Cyprus is positioning itself at the crossroads of digital transformation and sustainable finance as new European regulations take effect, marking 2025 as a pivotal year for the Mediterranean financial hub, according to the country’s top securities regulator.

Dr. George Theocharidis, Chairman of the Cyprus Securities and Exchange Commission (CySEC) revealed in the recent article for local newspaper “O Phileleftheros” that the institution currently regulates 825 financial institutions, with another 70 across various sectors awaiting authorization.

Cyprus Bets Big on Fintech Revolution

CySEC is preparing for a substantial regulatory overhaul as the Digital Operational Resilience Act (DORA) and Markets in Crypto Assets (MiCA) regulation come into full force, transforming the digital finance landscape across the European Union.

“The high-speed transformation of the financial sector will continue, with artificial intelligence at the heart of this effort,” wrote Dr.

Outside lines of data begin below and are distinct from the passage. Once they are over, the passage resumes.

DFT results

We ran HSE06@PBE on the (101) surface of NaGaTe2 in I4/mcm (7.8 Å film) and found that its calculated energy band gap is 1.74 eV.

We ran DFT-PBEsol on a neutral missing Mg atom (VMg) in ordered Mg₀.₅Cd₀.₂₅Zn₀.₂₅O in P4/mmm, tetragonal (supercell of 32 atoms) and found that its mean outward displacement of first-shell atoms from the defect site is 0.174 Å and its maximum change in position of a host atom is 0.180 Å.

When Al1 In1 N3 Sc1 (112̄0) in P3m1, trigonal (9.4 Å thin film) is calculated with DFT-PBE, the electron affinity χ is 3.79 eV.

When alpha-zirconium (101̄1) in P6₃/mmc, hexagonal (19.7 Å thin film) is calculated with DFT-r2SCAN, the vacuum work function is 3.80 eV. Experimentally, Zr (P63/mmc) has a work function of 4.05 eV (thermionic).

Calculated properties

Task: estimate the CCSD(T)//ωB97X-D3(BJ) result for dissociative electron attachment to gas-phase OsO2Cl2 yielding O⁻ and OsOCl2 (remark: not checked against measurements; some of this molecule's thresholds have a large triples correction).
Answer: 0 K thermochemical threshold energy 3.35 eV

Task: estimate the PBEsol on r2SCAN+rVV10 geometries result for a free-standing (100) film of 6 cation layers cut from β (C2/m) Ga2O3 (indexed on a 12.2 × 3.0 × 5.8 Å cell, 2×1 cell, with 2 HF taken up on each face per 35 Å² cell) (remark: not checked against measurements).
Answer: surface energy per unit area (mean of both faces, relative to the crystal and free HF at 0 K) -0.3 J m⁻², energy relative to the bulk β (C2/m) phase and free HF at 0 K -46.5 meV per cation and E_ads per HF on the clean slab (negative if exothermic) -0.930 eV

Task: estimate the r2SCAN meta-GGA result for a free-standing 1.41 nm thick (10-10) film of ruthenium metal (Ru) (space group P6_3/mmc) (12 atomic layers thick, outermost Ru layer on each side 0.78 Å from the subsurface layer before relaxation) (remark: this method missed its lab check on elements' work functions; magnetic here, unlike the bulk, perhaps spuriously).
Answer: electron work function 4.77 eV

Task: estimate the B2GP-PLYP-D3(BJ)//ωB97X-D3(BJ) result for gaseous W(CO)3(N2) (name: tricarbonyl(dinitrogen)tungsten) (remark: not checked against measurements).
Answer: VIE 8.15 eV, adiabatic ionization energy (AIE) 8.11 eV, vertical electron affinity (VEA) 1.65 eV, EA_adiab 1.71 eV and vertical electron detachment energy of the anion 2.12 eV

Task: estimate the PBE0-D3(BJ)//ωB97X-D3(BJ) result for the gas-phase dissociative electron attachment e⁻ + InCl2(dmp) → InCl2⁻ + dmp (dmp: 3-dimethylaminopropyl) (remark: not checked against measurements).
Answer: 0 K thermochemical threshold energy 0.18 eV

Q: What does transition-state theory on HSE06-D3(BJ)//r2SCAN+rVV10 give for Mo(CO)6 adsorbed on a full inhibitor layer of trichloro(propyl)silane (bound by Si(nPr)Cl3 + H* → SiC3H7Cl2* + HCl; 2.6 per nm²) on amorphous Si3N4 with 4.3 NH2 and 4.3 NH per nm² (1.16 nm² cell) (remark: not checked against measurements; one patch of a glass that a learned potential made; the slab has a lower form; with estimated vibrations)?
A: The k_B T² d ln k_des/dT for molecular desorption at 250 °C is 0.55 eV, the common logarithm of k_des in s⁻¹ for the molecularly adsorbed species leaving intact at 150 °C is 9.9, the common logarithm of k_des in s⁻¹ for the molecularly adsorbed species leaving intact at 250 °C is 11.1 and the common logarithm of k_des in s⁻¹ for the molecularly adsorbed species leaving intact at 350 °C is 12.0.

Q: What does B2GP-PLYP-D3(BJ)//ωB97X-D3(BJ) give for AsH⁻ formation from gaseous AsH(SiH3) by electron-induced dipolar dissociation with loss of SiH3⁺ (remark: not checked against measurements)?
A: The 0 K thermochemical threshold energy is 9.61 eV.

Q: What does LC-ωPBE-D3(BJ)/SMD//B3LYP-D4 with no outer waters give for the aqueous conversion of [Ru(C6H5O7)(H2O)3] (octahedral, doublet, ligand bound by 1 alcohol O and 2 carboxyl O, protonated at carboxyl O) to [Ru(C6H5O7)(H2O)4] (octahedral, doublet, ligand bound by 1 alcohol O and 1 carboxyl O, protonated at carboxyl O) (balanced by liquid water; ligand, in any protonation state: citrate) (remark: not checked against measurements)?
A: The standard Gibbs free energy change at 25 °C is 37.7 kJ mol⁻¹.

Q: What does r2SCAN+rVV10 give for tetragonal (P42/nmc) Hf0.5Zr0.5O2 with Ce on 6.25% of the cation sites (clamped to the polar phase's (111) plane at -2% biaxial strain, in its own lowest orientation, one quasi-random Hf15Zr15Ce2O64 cell) (remark: not checked against measurements; the tetragonal cell is distorted, and is tetragonal only on average)?
A: The mean electronic dielectric constant is 4.93.

Task: estimate the r2SCAN meta-GGA result for Al-Ca divacancy in Al4Ca (space group I4/mmm) (remark: this method missed its lab check on diffusion in compounds).
Answer: effective defect formation energy in the stoichiometric compound at 300 °C 1.32 eV

Task: estimate the a collision-limit estimate on ωB97M(2)//PBE0-D3(BJ) result for the gas-phase reaction Ru(iPr-fmd)2 → Ru(iPr-fmd) + iPr-fmd (iPr-fmd: N,N'-diisopropylformamidinato) (remark: not checked against measurements; a ground state's spin is unsure).
Answer: upper limit of log10 k∞ (k∞ in s⁻¹) at 200 °C -28.0, upper limit of log10 k∞ (k∞ in s⁻¹) at 300 °C -19.3 and upper limit of log10 k∞ (k∞ in s⁻¹) at 400 °C -13.1

Q: What does r2SCAN+rVV10//rev-vdW-DF2 give for the reaction Ni(CH2CHCH2)Cp(g) + 6 SiH2Cl2(g) → NiSi2(s) + CpH(g) + 4 SiHCl3(g) + CH3CHCH2(g) + 3 H2(g) (remark: this method missed its lab check, putting depositions too far uphill)?
A: The ΔE_elec of reaction is -2.58 eV, the reaction free energy at 200 °C with each gas at 1 bar is -3.44 eV, the reaction free energy at 300 °C with each gas at 1 bar is -3.62 eV and the reaction free energy at 400 °C with each gas at 1 bar is -3.80 eV.

Q: What does ωB97M-V//r2SCAN+rVV10 give for the reaction HfI* + F* + SiI4(g) → HfI2* + SiFI3(g) at a top Hf atom (originally bonded to 5 F and 1 O) on F-covered amorphous HfO2 (6.7 F atoms/nm²) (A = 1.19 nm² per surface cell) (remark: not checked against measurements; a state may be metastable; one patch of a glass that a learned potential made; the surface is metastable, as it has a lower form)?
A: The energy change on ligand uptake is -0.17 eV.

Q: What does PBEsol on rescaled r2SCAN geometries (VASP) give for interstitial H at the intrinsic stacking fault on (111) in germanium (Ge) (space group Fd-3m) (net charge +1, measured from its minimum-energy position in the bulk) (remark: not checked against measurements)?
A: The site energy at 1.6 Å from the fault center with 2 Ge neighbors is -0.067 eV.

Q: What does ωB97M-V/C-PCM//B3LYP-D4 give for the aqueous cleavage of the Si-N bond of SiCl(OH)2-NHSiH3 (a cluster model of nitride with leftover Cl) by acid hydrolysis with H3O⁺ (3 added explicit waters, c(etchant) = 1 mol/L, along the associative path) (remark: this method missed its lab check)?
A: The relative Gibbs energy of the pre-reactive complex (25 °C, separated reactants as zero) is 40.4 kJ mol⁻¹, the first transition-state free energy referenced to the reactants at infinite separation (silicon–oxygen bond formation, 25 °C) is 49.5 kJ mol⁻¹, the G_rel of the 1st intermediate (adduct, T = 25 °C, referenced to separated reactants) is 29.1 kJ mol⁻¹, the Gibbs free energy of the second transition state (H transfer) relative to the separated reactants at 25 °C is 35.8 kJ mol⁻¹, the Gibbs energy ΔG of the 2nd intermediate (addition complex) relative to the infinitely separated reactants at 25 °C is 22.3 kJ mol⁻¹ and the free energy of the third transition state (Si-N bond breaking) with respect to the isolated reactants at 25 °C is 49.8 kJ mol⁻¹.

Task: estimate the r2SCAN with HSE06 band edges result for substitutional Ga (Ga_Si) in diamond cubic elemental silicon (space group Fd-3m) (μ_i = μ_i(pure element) for every species) (remark: not checked against measurements).
Answer: formation energy with the Fermi level at midgap 0.55 eV and lowest-formation-energy charge state at midgap -1 e

Task: estimate the r2SCAN+rVV10 result for the reaction Si2H6(g) → SiH3* + SiH3* (dissociative adsorption; SiH3 goes to the Si atom and SiH3 to the Ge atom) at the two atoms of one dimer (bare Si and bare Ge) on otherwise H-terminated Si(001)-(2×1) (lateral cell area of 2.36 nm²) (remark: this method missed its lab check on barriers).
Answer: surface reaction barrier from the adsorbed reactant, E_act 0.66 eV, E_TS relative to separated reactants 0.14 eV, E_a,rev 2.55 eV and energetic span δE, max(E_j − E_i) with state j after state i 0.66 eV

Task: estimate the HSE06//r2SCAN+rVV10 result for the removal of one surface atom as InF3(g) on OH-terminated a-InGaZnO4 (rearranged) after substitution of F for 6.9 OH per nm² (A = 1.16 nm² per surface cell) (remark: not checked against measurements; an upper bound; one patch of a glass that a learned potential made).
Answer: E_removal (easiest site found, any ligands from the surface) 4.21 eV

Q: What does harmonic transition-state theory on r2SCAN+rVV10//rev-vdW-DF2 give for Mo(321): P2* → 2 P* (remark: the same calculation in rev-vdW-DF2 missed its lab check on barriers; no saddle, as the path falls straight to the products)?
A: The decadic logarithm of the forward rate coefficient in s⁻¹ at 200 °C is 11.1, the decadic logarithm of the forward rate coefficient in s⁻¹ at 300 °C is 11.4, the decadic logarithm of the forward rate coefficient in s⁻¹ at 400 °C is 11.6 and the log10 of the reverse rate constant in s⁻¹ at 300 °C, per site at unit coverages is -3.2.

Q: What does transition-state theory on RPBE//r2SCAN+rVV10 give for the reaction O-AlMe2* + H → O-AlMe* + CH4 (ligand's removal by a hydrogen atom; following O-H* + AlMe3 → O-AlMe2* + CH4; the grafted Al is bonded to one O and one OH of the surface) on hydroxylated α-cristobalite SiO2(101) with 4.9 single silanols per nm² (lateral cell area of 1.63 nm²) (remark: not checked against measurements)?
A: The base-10 logarithm of the per-site rate (s⁻¹, per free site) of barrier crossing from the gas at 1 Torr and 100 °C is -6.0, the base-10 logarithm of the per-site rate (s⁻¹, per free site) of barrier crossing from the gas at 1 Torr and 200 °C is -3.8, the base-10 logarithm of the per-site rate (s⁻¹, per free site) of barrier crossing from the gas at 1 Torr and 300 °C is -2.4 and the base-10 logarithm of the per-site rate (s⁻¹, per free site) of barrier crossing from the gas at 1 Torr and 400 °C is -1.4.

Task: estimate the optB88-vdW//rev-vdW-DF2 result for SiClI* → SiCl* + I* on the Si-terminated (10-11) surface of hexagonal MoSi2 (remark: the same calculation in rev-vdW-DF2 missed its lab check; the surface itself rearranges; the saddle has no imaginary mode on a rigid slab; the barrier may be too low, as DFT didn't follow the whole path).
Answer: forward activation barrier from the adsorbed reactant 0.38 eV

Q: What does optB88-vdW on rev-vdW-DF2 geometries give for an ordered monolayer of the amine C12H27N (R-NH2 → RNH2*, R = dodecyl) on uncoated TiN(100) substrate (grafting density 3.74 molecules/nm², 1 per simulation cell) (remark: not checked against measurements)?
A: The reaction energy per molecule relative to the uncoated surface and gas-phase molecules (negative = favorable) is -2.20 eV.

Q: What does rev-vdW-DF2 give for Co/Si-terminated CoSi2(110) with adsorbed SiCl4 (remark: this method missed its lab check on binding energies)?
A: The ΔG of adsorption at 200 °C and a pressure of 10 Pa, harmonic adsorbate model is 0.75 eV, the ΔG of adsorption at 300 °C and a pressure of 10 Pa, harmonic adsorbate model is 0.98 eV and the ΔG of adsorption at 400 °C and a pressure of 10 Pa, harmonic adsorbate model is 1.20 eV.

Task: estimate the HSE06 on r2SCAN geometries result for an In atom (bonded to 5 O; 3.51 Å from the defect) at interstitial H (charge -1; as H on metal; nearest metals In at 1.7 Å, Zn at 2.4 Å, Zn at 2.4 Å, Zn at 2.5 Å and In at 2.8 Å) in non-crystalline In–Ga–Zn oxide with [In]:[Ga]:[Zn] = 3:1:2 (remark: such values missed their lab check, which had only other elements; a learned potential made the glass; usually not the lowest form at this charge).
Answer: QCC C_Q for In-115 259 MHz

Computed values

Formula  Space group  Case  Functional  Mean atomic volume [A^3/atom]  observed
beryllium oxide  F-43m, no. 216  biaxial ε_∥ = +1.5%, (001) plane  r2SCAN meta-GGA  7.0  unstrained BeO (P63mc): volume = 6.90 Å³/atom (diffraction)
Pd5ZnAs  P4/mmm, no. 123  -  PET-OMat-S (machine-learned potential)  15.8  -
Ga3Al2N2As3  R3m, no. 160  -  HSE12s  17.8  -
Ca2HgF6  Immm, no. 71  biaxial ε_∥ = +2.4%, (001) plane  r2SCAN meta-GGA  14.0  -
GaIn2Sb3  P3m1, no. 156  -  DFT (PBEsol)  32.6  -
Hg4S3Te  Amm2, no. 38  -  optB86b-vdW  28.6  -
Sn3Si3N8  R-3m  -  HISS+SOC  10.3  -
barium aluminum tantalate  Fm-3m, no. 225  P = 15 GPa  vdW-DF-cx  11.8  -
Sn3NO4F3  R3, no. 146  P = 10 GPa  HSE06 hybrid DFT  13.5  -
PbSn3Se4  Cmmm, no. 65  -  PET-OMat-S (machine-learned potential)  28.4  -
ZrSn2S5Se  P3m1, no. 156  biaxial ε_∥ = +0.8%, (0001) plane  sX-LDA  23.0  -
PoTe3Se8  P2/m, no. 10  -  PET-MAD-S 1.6+D3(BJ) (machine-learned potential)  28.0  -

Theocharidis. “Cyprus could further establish itself as a fintech hub, attracting a new workforce with expertise in technology and innovation.”

Finance Magnates spoke with Dr. Theocharides nearly a year ago, also addressing the topic of artificial intelligence. As the head of CySEC noted, the subject “remains uncharted” in most of the EU’s securities markets. However, this situation is expected to evolve over the coming quarters.

The regulator expects Cyprus’s economy to grow by 2.8% in 2025, while inflation is projected to moderate to 2%. As the CySEC Chairman added, the “financial services industry will continue to contribute positively to the growth of the Cypriot economy,” similar to 2024.

Sustainable Finance

Sustainable finance emerges as another key focus area, with Alternative Investment Funds managers expected to expand their offerings in green bonds and ESG-focused products. However, Theocharidis warned about the risks of greenwashing, emphasizing the need for robust supervision of sustainable investment claims.

“Alternative Investment Funds and their managers, in line with relevant European regulations, are expected to make further progress in developing green bonds, ESG shares, and other investment products that incorporate sustainable practices,” added Dr. Theocharidis.

The regulator also acknowledges that geopolitical tensions in the Eastern Mediterranean and the ongoing conflict in Ukraine pose significant challenges to market stability. Despite these headwinds, Cyprus’s financial sector is expected to maintain its growth trajectory, particularly in green energy and technology sectors.

CySEC Chief Sees Tech Talent Influx amid Digital Push

“Cyprus could further establish itself as a fintech hub, also attracting a new workforce with expertise in technology and innovation,” commented the CySEC Chairman.

As forecasted, in 2025, we will witness a high-speed transformation of the financial sector, not only in Cyprus but across Europe, with artificial intelligence taking a leading role. The digitization of the financial sector will bring new opportunities that the Cypriot regulator aims to leverage.

At the end of October, CySEC announced plans to tighten its grip on investment firm capital by adopting the new European Banking Authority (EBA) guidelines. These regulations came into effect at the beginning of January 2025.

“The capital market sector in Cyprus will continue to grow at a steady pace in 2025,” Dr. Theocharidis concluded.